By now you know there are some big changes coming to the FLSA. You’re just waiting for the details. Well, they’re starting to leak out of Washington — and they’re not as heavy-handed as some feared.

In the weeks that followed President Obama’s executive order asking the DOL to amend the current FLSA overtime regulations — to make more workers OT-eligible — many businesses feared the minimum salary a worker would have to be paid to be OT-exempt would increase to $50,000 or higher.

That’s a far cry from the current minimum of $455 per week or $23,660 per year — and it had many employers, particularly small businesses worried their bottom lines would take big hit.

Now, however, it doesn’t appear as though the change will be quite that drastic — although it’ll still be quite large.
The Huffington Post is reporting that Ross Eisenbrey, vice president of the Economic Policy Institute, an organization that holds a lot of sway with Democratic policymakers, told the news outlet that his talks with White House officials have lead him to believe the threshold will be increased to somewhere around the $42,000 mark.

This, according to Eisenbrey’s calculations, would cover 35% of salaried workers.
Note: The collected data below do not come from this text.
Compound & Space group & Method & Result & experiment \\
\hline
TiRu6Ga5 & Cmmm & r2SCAN & shear modulus 106 GPa; elastic modulus 275 GPa; negative ratio of transverse to axial strain 0.30; density ρ 10.2 g cm⁻³; modulus of hydrostatic compression 228 GPa; universal anisotropy index (5G_V/G$_{R}$ + K$_{V}$/K$_{R}$ − 6) 0.12 & - \\
Na6TiI8 & R-3m & HSE06 & calculated smallest direct gap 2.88 eV; calculated band gap with SOC 2.77 eV & - \\
Ti$_{4}$TaIn$_{3}$ & I4/mmm & r2SCAN & perceptual lightness L* 80; a* 1; b* coordinate in CIELAB colour space 8; chroma C* 8 & - \\
BaCu$_{2}$InSe$_{4}$ & I$\bar{4}$2m & r²SCAN+rVV10 & real part of the dielectric function at 633 nm 8.2; imaginary relative permittivity (2nk) at 633 nm 4.5 & - \\
C8H4N8Tl2 & C2/c & r²SCAN+rVV10 & average volume per atom 12.0 Å3/atom & volume 12.35 Å³/atom (100 K, diffraction) \\
BiAlPd$_{2}$Hf$_{2}$ & I$\bar{4}$2d & r²SCAN shifted to the HSE06 gap & calculated onset–gap separation (E$_{onset}$ − E$_{gap}$) 0.47 eV; photon energy at which the direct absorption coefficient reaches 10 μm⁻¹ 1.48 eV; α$_{dir}$(589 nm) 42 per μm; limiting efficiency of a 0.5-micrometre-thick solar cell based on the direct absorption spectrum 12.2 % & - \\
BaHf$_{2}$CuAs$_{4}$ & Cmcm & r2SCAN & reflectivity (450 nm) 44 %; reflectivity (550 nm) 47 %; reflectivity (633 nm) 44 %; reflectivity (650 nm) 45 % & - \\
Hf$_{3}$Co$_{2}$ & Immm & r2SCAN & average interband ε₂ between 800 and 2500 nm 43 & - \\
Pm$_{2}$TeS$_{2}$ & P$\bar{3}$m1 & r²SCAN+rVV10 & mean Bader charge on promethium atoms 1.91 e; mean Bader charge on tellurium atoms -1.26 e; mean Bader charge on sulfur atoms -1.28 e & - \\
IrSiS & P21 & r2SCAN & conduction-band effective mass 5° off the bc-plane normal 1.0 m₀; electron mass 5° off the c-axis 2.6 m₀; electron mass parallel to the b-axis 3.6 m₀ & - \\
Tl2TcClF5 & I4mm & r2SCAN & Néel temperature 4.2 K; magnetic transition temperature from mean-field theory (MFT) 5.7 K; Θ$_{CW}$ -7.8 K; magnon bandwidth 1.2 meV; maximum spin-wave velocity 0.73 km s⁻¹; smallest spin wave velocity 0.48 km s⁻¹ & - \\
KFeGaF$_{6}$ & C2/c & r²SCAN+U shifted to the HSE06 gap & photon energy at which the direct absorption coefficient reaches 1 μm⁻¹ 7.24 eV; calculated onset–gap separation (E$_{onset}$ − E$_{gap}$) 3.55 eV; photon energy at which the direct absorption coefficient reaches 10 μm⁻¹ 8.18 eV; α$_{dir}$(589 nm) 0.00 per μm; limiting efficiency of a 0.5-micrometre-thick solar cell based on the direct absorption spectrum 0.0 % & - \\
NaTiF$_{4}$ & Pbcn & r²SCAN+U & formation enthalpy -3.50 eV/atom & - \\
hexagonal Nd(OH)$_{3}$ & - & r²SCAN shifted to the HSE06 gap & n(E ⊥ c) at 589 nm 1.75; refractive index for 589 nm light polarised parallel to the c-axis 1.78 & - \\
C$_{12}$H$_{8}$N$_{2}$NaO$_{8}$P & P$\bar{1}$ & r²SCAN+rVV10 & in-plane conduction-band effective mass 9.6 m₀; electron effective mass m$_{n}$* (density of states) 8.9 m₀; N$_{C}$ (300 K) 6.6e+20 per cm³; ΔE to next CB 0.00 eV; hole eff. mass 32 m₀; in-plane hole effective mass 23 m₀ & - \\
Ni$_{2}$Fe$_{3}$Sb(PO$_{4}$)$_{6}$ & R3 & r²SCAN+U shifted to the HSE06 gap & photon energy at which the direct absorption coefficient reaches 1 μm⁻¹ 4.16 eV; calculated onset–gap separation (E$_{onset}$ − E$_{gap}$) 0.03 eV; photon energy at which the direct absorption coefficient reaches 10 μm⁻¹ 4.42 eV; α$_{dir}$(589 nm) 0.00 per μm; limiting efficiency of a 0.5-micrometre-thick solar cell based on the direct absorption spectrum 0.0 % & - \\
{"compound": "Al2AsGa2Sb3", "space_group": "P3m1", "method": "PBE", "remark": "doubtful: it includes the strain energy of another functional's geometry", "enthalpy of mixing ΔH_mix from the P3m1 end members GaAlSb2 and GaAlAs2 [meV per atom]": 17.80}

While that’s still a far cry from the 12% of salaried workers covered by the existing threshold, it doesn’t make as many employees OT-eligible as some smaller firms had feared.
Lawmakers on Capitol Hill estimate an increase to $51,000 — which has been advocated by the likes of Vice President Joe Biden and former chief economist Jared Bernstein — would make 47% of salaried workers OT-eligible.

Why settle on the lesser amount?
As is often the case with policymaking, it’s likely a compromise between lawmakers who’d like to see half of salaried workers OT-eligible and those who feel the threshold isn’t in need of major tweaking.

The timeline
While the new OT regs were expected by the end of 2014, the DOL came out last fall and said it needed more time.
Now it’s expected the DOL will issue the proposed regs sometime in February. The delay most likely means employers don’t have to worry about the new regs kicking in until sometime in 2016.
The only way they’ll kick in before year-end is if the Obama Administration fast-tracks the new rules, which isn’t out of the realm of possibility.

Tammy McCutchen, a former administrator for the DOL’s Wage and Hour Division, who has sat in on a number of “listening sessions” with DOL Secretary Thomas Perez about the reg changes, said employers should look at the proposed regs as if they were final rules. Why? The DOL isn’t likely to make wholesale changes to its initial proposal. And because the agency isn’t likely to make many revisions, the new regs could be put into effect pretty quickly.

Another thing to keep in mind: The minimum salary isn’t the only thing that will be revamped. The “duties test” is also likely to receive significant editing.

The DOL is likely to narrow the test in another effort to make more employees OT-eligible. For example, some legal analysts are predicting the DOL will adopt California’s duties test, which requires a manager to spend more than 50% of their time supervising employees before he or she is considered OT-exempt.